Mission Trip-Mexico-2000
At age 51, I realize how little I knew then and how much more I still have to learn and to grow. At age 28, I was asked to chaperone 4 teenage girls as a youth leader… leader? Ha! I had not even had any children myself yet! But it was a beautiful,challenging, enlightening, amazing experience with lots of love, gratitude, sweat, muscle and tears as we built a slab house for a family.
Now here I am with one young adult son and another about to be a senior in high school and I wonder where has all the time went? A new season of motherhood could be in my very near future in a spiritual sense and my prayer is that I don’t miss the opportunity and that I have some good to share amidst all my failures. Maybe it will look like this…”here’s what not to do…”
I suppose we are hardest on ourselves. As I spoke to a friend over coffee this morning I am reminded that we are our own worst enemies. We are quick to give grace to others meanwhile we are beating ourselves up.
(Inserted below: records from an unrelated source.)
Q: What does ML-DFT-r2SCAN give for the (001) facet of ScAsO4 (Cmcm, orthorhombic) (from the bulk band edges)?
A: The ionization potential (IP) is 6.26 eV.

Task: estimate the ML-DFT-r2SCAN result for the (10-2) surface of C4H9N7 (P21/m) (from the bulk band edges).
Answer: ionization potential (IP) 6.25 eV

Q: What does ML-DFT-r2SCAN give for the (010) surface of GdBiFe2O6 (Pmc21) (from the bulk band edges)?
A: The ionization potential (IP) is 5.82 eV.

Task: estimate the ML-DFT-r2SCAN result for the (11-20) facet of SrCN2 (R-3c, rhombohedral) (from the bulk band edges).
Answer: ionization potential (IP) 4.50 eV

Q: What does ML-DFT-HSE06 give for the (12-1) facet of Rb6AlP3 (P2_1/m, monoclinic) (from the bulk band edges)?
A: The ionization potential (IP) is 2.01 eV.

Task: estimate the ML-DFT-r2SCAN result for the (10-12) facet of Na2TiF6 (P321, trigonal) (from the bulk band edges).
Answer: ionization potential (IP) 9.94 eV

Task: estimate the ML-DFT-HSE06 result for the (041) facet of Sr5Ga2P6 (Pbam, orthorhombic) (from the bulk band edges).
Answer: ionization potential (IP) 3.66 eV

Task: estimate the ML-DFT-r2SCAN result for the (2-1-19) facet of La3Th3PaO13 (R3, rhombohedral) (from the bulk band edges).
Answer: ionization potential (IP) 5.69 eV

Q: What does ML-DFT-HSE06 give for the (102) facet of Al4CON2 (I-42m, tetragonal) (from the bulk band edges)?
A: The ionization potential (IP) is 6.08 eV.

Task: estimate the ML-DFT-HSE06 result for the (10-2) facet of In2O(VO4) (P-1, triclinic) (from the bulk band edges).
Answer: ionization potential (IP) 6.32 eV

Q: What does ML-DFT-r2SCAN give for the (201) facet of Mg2V2O7 (C2/m, monoclinic) (from the bulk band edges)?
A: The ionization potential (IP) is 8.54 eV.

Task: estimate the ML-DFT-HSE06 result for the (100) surface of Be2PdI6 (C2/m) (from the bulk band edges).
Answer: ionization potential (IP) 6.48 eV

Q: What does ML-DFT-HSE06 give for the (100) facet of Zn2AlS2N (Cmc2_1, orthorhombic) (from the bulk band edges)?
A: The ionization potential (IP) is 6.75 eV.

Q: What does ML-DFT-HSE06 give for the (001) facet of Ca2Cu3O4Br2 (I4/mmm, tetragonal) (from the bulk band edges)?
A: The ionization potential (IP) is 6.75 eV.

Task: estimate the ML-r2SCAN+rVV10 result for the (010) surface of Mg4TiN4 (Cmcm) (from the bulk band edges).
Answer: ionization potential (IP) 4.42 eV

Q: What does ML-DFT-HSE06 give for the (10-1) surface of K2BaTiS5 (P21) (from the bulk band edges)?
A: The ionization potential (IP) is 4.39 eV.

compound & space group & functional & coefficient α of the linear-in-k spin splitting in the conduction band [eV Å] \\
\hline
Ge2 Pb1 Se6 Sr3 & I4/mmm, #139 & ML-r2SCAN+SOC & 0.000 \\
Sm$_2$Pt$_2$O$_7$ pyrochlore & - & ML-r2SCAN+SOC & 0.000 \\
Fe2 In1 O12 P3 & R-3c, #167 & ML-r2SCAN+SOC & 0.000 \\
N1 P1 Th1 Zn1 & R-3m, #166 & ML-r2SCAN+SOC & 0.000 \\
Cu2 H14 I2 N4 O14 & C2/c, #15 & ML-r2SCAN+SOC & 0.000 \\
Ag1 Ba2 P1 & R-3m, #166 & ML-r2SCAN+SOC & 0.000 \\
C$_{11}$H$_{10}$Ni$_2$I$_2$N$_2$S & P-1, #2 & ML-r2SCAN+SOC & 0.000 \\
Ba3 Mg1 O6 Pb2 & P2$_1$, #4 & ML-r2SCAN+SOC & 0.236 \\
Hg3Ge3Br4F8 & Pm & ML-r2SCAN+SOC & 0.159 \\
Cs2 F6 Pb1 & P-3m1, #164 & ML-r2SCAN+SOC & 0.000 \\
Be12 C1 N6 O1 & R-3, #148 & ML-r2SCAN+SOC & 0.000 \\
Cs1 Mg1 Se3 Y1 & Cmcm, #63 & ML-r2SCAN+SOC & 0.000 \\
As2 B1 Na3 & Ibam, #72 & ML-r2SCAN+SOC & 0.000 \\
Au2 F8 Ni1 & P2$_1$/c, #14 & ML-r2SCAN+SOC & 0.000 \\
Tl(BrF5)2(HF2) & I4/mcm & ML-r2SCAN+SOC & 0.000 \\
Br3 Cs4 F4 I1 Sr2 & I4/mmm, #139 & ML-r2SCAN+SOC & 0.000 \\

There will always be critics. There will always be someone who thinks they can do it better than you or that they have the corner market on how to solve all your problem and raise your children. But on the flip side you have those who cheer you on, love you, support you, pray for you, believe not only in you but in the Father who is so good and faithful. At the same time these will also speak truth but it will be through a waterfall of cascading love. For these dear and precious souls, I am grateful to God. Without them, I would find it hard to pull myself out of bed in the morning. These are the ones that see beyond the mess. Don’t get me wrong for they are not unaware of the mess, but they see more. They see with eyes of the spirit.
This is the place I want to always live from. May I always see through the eyes of the Father.